*ABOUT THIS EXERCISE*
Write out, word for word, every line from the one containing "A: The bulk modulus B is 90 GPa." through the last line of the records below, both ends included.

*DATA TO EXAMINE*
━━━━

First-principles data

Within hybrid DFT (HSE06), CoSb₂O₄ in P4₂/m, tetragonal is found to have a computed bandgap energy of 3.01 eV.

Within DFT (r2SCAN), V₆ScGe₆ in P6/mmm, hexagonal is found to have a computed bandgap energy of 0.00 eV.

HgAg₅Cl₁₂ in P1̄, triclinic was studied in hybrid DFT (HSE06), where its maximum absolute local magnetic moment on Ag (atomic-sphere integration) equals 0.42 μB and its maximum absolute local magnetic moment on Cl (atomic-sphere integration) equals 0.25 μB.

Pt₂IrNi₈ in P1̄, triclinic was studied in DFT (r2SCAN), where its mean net atomic charge of Ni from Bader analysis equals 0.21 e, its mean net atomic charge of Ir from Bader analysis equals -0.42 e and its mean net atomic charge of Pt from Bader analysis equals -0.62 e.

Q: What does PBE+D3(BJ) give for InTe (P6_3/mmc)?
A: The bulk modulus B is 23 GPa.
Experimentally, InTe (I4/mcm) has a bulk modulus of 28.7 GPa (high-pressure diffraction).

Q: What does MACE-MPA-0 (machine-learned potential) give for cubic ScN?
A: The bulk modulus B is 192 GPa.
In the lab, it shows a bulk modulus of 221 GPa (powder, synchrotron XRD in a diamond anvil cell to 53.9 GPa).

Q: What does PET-OMat-S (machine-learned potential) give for KGdRu2S6 (P4/mmm)?
A: The bulk modulus B is 90 GPa.

Q: What does PBEsol give for hexagonal InGaO3 (P63/mmc)?
A: The bulk modulus B is 186 GPa.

━━━━

*ANSWER SPACE*
A: The bulk modulus B is 90 GPa.

Q: What does PBEsol give for hexagonal InGaO3 (P63/mmc)?
A: The bulk modulus B is 186 GPa.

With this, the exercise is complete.